It represents a novel way of performing this piece that resulted in a variant
that has not been heard nor played before. At what point this particular
idiosyncratic application of the inversion technique is considered a mode
in the Chaozhou musical sense is hard to say. Perhaps with the passage
of time and frequent renditions of more than one melody in this manner,
it would have the same legitimacy as all the other diaoti I have
discussed earlier. We should therefore probably rethink what constitutes
a mode in the context of Chaozhou xianshi and add this to the list
of its defining parameters.
Summary and Conclusion Modality is a key feature of Chaozhou xianshi music wherein variants of the same qupai or tunes have developed by means of variation based on a complex system of modes. Compared to the notion of mode in other Chinese music traditions, the concept of mode here is broader, extending beyond aspects of tonality to focus on melodic details of a higher order.
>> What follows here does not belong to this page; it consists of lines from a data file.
Relaxed structures from a DFT study of the reaction O-H* + Si2H6 → O-SiH2(SiH3)* + H2 (first ligand exchange) on α-cristobalite SiO2(101) with 4.9 single silanols per nm²

They can include metastable forms, forms that only their symmetry keeps from distorting, and reference structures, such as a clean host or a free molecule. Many lattices were held, and may come from another functional. Learned potentials proposed many of the starting structures, and made any amorphous part.

A slab (22 H, 64 O and 34 Si atoms), relaxed in r2SCAN+rVV10 with the first 40 atoms held:
120
Lattice="12.8567 0 0 -2.0524 12.6918 0 0 0 27.5" pbc="T T F"
H 7.08 2.814 6
H 3.353 5.987 6
H -0.375 9.16 6
H 8.755 12.333 6
H 1.73 0.184 6.474
H 10.859 3.357 6.474
H 7.132 6.53 6.474
H 3.405 9.703 6.474
O 5.86 1.102 7.332
O 2.133 4.275 7.332
O 11.262 7.448 7.332
O 7.535 10.621 7.332
Si 6.589 2.542 7.355
Si 2.862 5.715 7.355
Si -0.866 8.888 7.355
Si 8.264 12.061 7.355
Si 2.254 0.294 7.843
O 9.266 0.518 7.774
Si 11.383 3.467 7.843
O 5.539 3.691 7.774
Si 7.656 6.64 7.843
O 1.812 6.864 7.774
Si 3.929 9.813 7.843
O 10.942 10.037 7.774
O 0 2.816 7.898
O 9.129 5.989 7.898
O 5.402 9.162 7.898
O 1.675 12.335 7.898
Si 5.232 0.017 8.345
O 2.383 1.84 8.29
Si 1.505 3.19 8.345
O 11.512 5.013 8.29
Si 10.634 6.363 8.345
O 7.785 8.186 8.29
Si 6.907 9.536 8.345
O 4.058 11.358 8.29
O 7.806 2.577 8.414
O 4.078 5.75 8.414
O 0.351 8.923 8.414
O 9.48 12.096 8.414
Si 10.774 11.238 8.849
Si 9.107 1.719 8.852
O 10.41 2.676 8.866
Si 5.379 4.893 8.854
O 6.682 5.848 8.866
Cu 2.813 2.81 -11.162
Cu 8.438 2.804 -11.161
Ga 5.63 5.629 -11.16
Ga 11.252 5.622 -11.161
Cu 2.812 8.44 -11.162
Cu 8.447 8.446 -11.165
Ga 11.245 11.241 -11.159
Se 4.219 1.417 -9.797
Se 7.049 4.222 -9.803
Se 12.676 4.224 -9.803
Se 4.209 7.031 -9.802
Se 9.839 7.034 -9.803
Se 12.671 9.841 -9.8
Se 7.049 9.856 -9.804
Se 9.84 12.66 -9.796
Zn 2.815 0.009 -8.38
Zn 5.63 2.827 -8.368
Zn 2.812 5.625 -8.378
Zn 8.44 5.633 -8.375
Zn 5.628 8.447 -8.386
Zn 11.253 8.436 -8.372
Zn 8.438 11.261 -8.37
Zn 11.257 14.074 -8.378
Se 9.843 4.227 -6.952
Se 1.413 7.027 -6.955
Se 7.032 7.028 -6.953
Se 4.221 9.861 -6.959
Se 9.84 9.855 -6.951
Se 1.412 1.398 -6.947
Se 4.22 4.236 -6.942
Se 7.032 12.658 -6.944
Ga 2.816 2.815 -5.58
Cu 5.627 5.634 -5.587
Cu 11.257 5.624 -5.606
Ga 2.831 8.434 -5.589
Ga 8.429 8.445 -5.582
Cu 5.633 11.247 -5.593
Cu 11.259 11.251 -5.609
Ga 8.448 14.064 -5.581
Se 4.239 1.374 -4.21
Se 1.42 4.279 -4.205
Se 7.027 4.251 -4.209
Se 4.222 6.998 -4.191
Se 9.85 6.996 -4.218
Se 1.415 9.885 -4.225
Se 7.038 9.887 -4.193
Se 9.846 12.603 -4.204
Cu 8.402 5.649 -2.855
Ga 11.219 8.487 -2.897
Cu 2.857 11.243 -2.858
Ga 11.308 14.023 -2.904
Ga 5.63 2.814 -2.818
Cu 2.817 5.643 -2.804
Ga 5.628 8.444 -2.84
Cu 8.443 11.245 -2.804
Se 1.517 1.466 -1.582
Se 9.744 15.418 -1.58
Se 4.224 4.238 -1.439
Se 1.401 7.039 -1.43
Se 7.027 7.028 -1.435
Se 9.86 9.849 -1.431
Se 4.229 9.86 -1.434
Se 7.032 12.647 -1.439
Zn 5.617 5.64 -0.003
Zn 2.856 8.414 -0.026
Zn 8.415 8.462 -0.03
Zn 5.64 11.248 0.001
Zn 11.251 11.264 -0.008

For this reason, I chose to use the more inclusive term, diaoti, introduced by Su and Chen (1989), instead of diao, diaoshi and diaoxing, which are commonly used in Chinese music theory to refer to to a more limited notion of mode that relates mainly to scale and tonality. The broader conceptualization of mode in Chaozhou xianshi music, I believe, has allowed the continued generation of new diaoti and new modal variants of qupai in addition to the ones already established by tradition.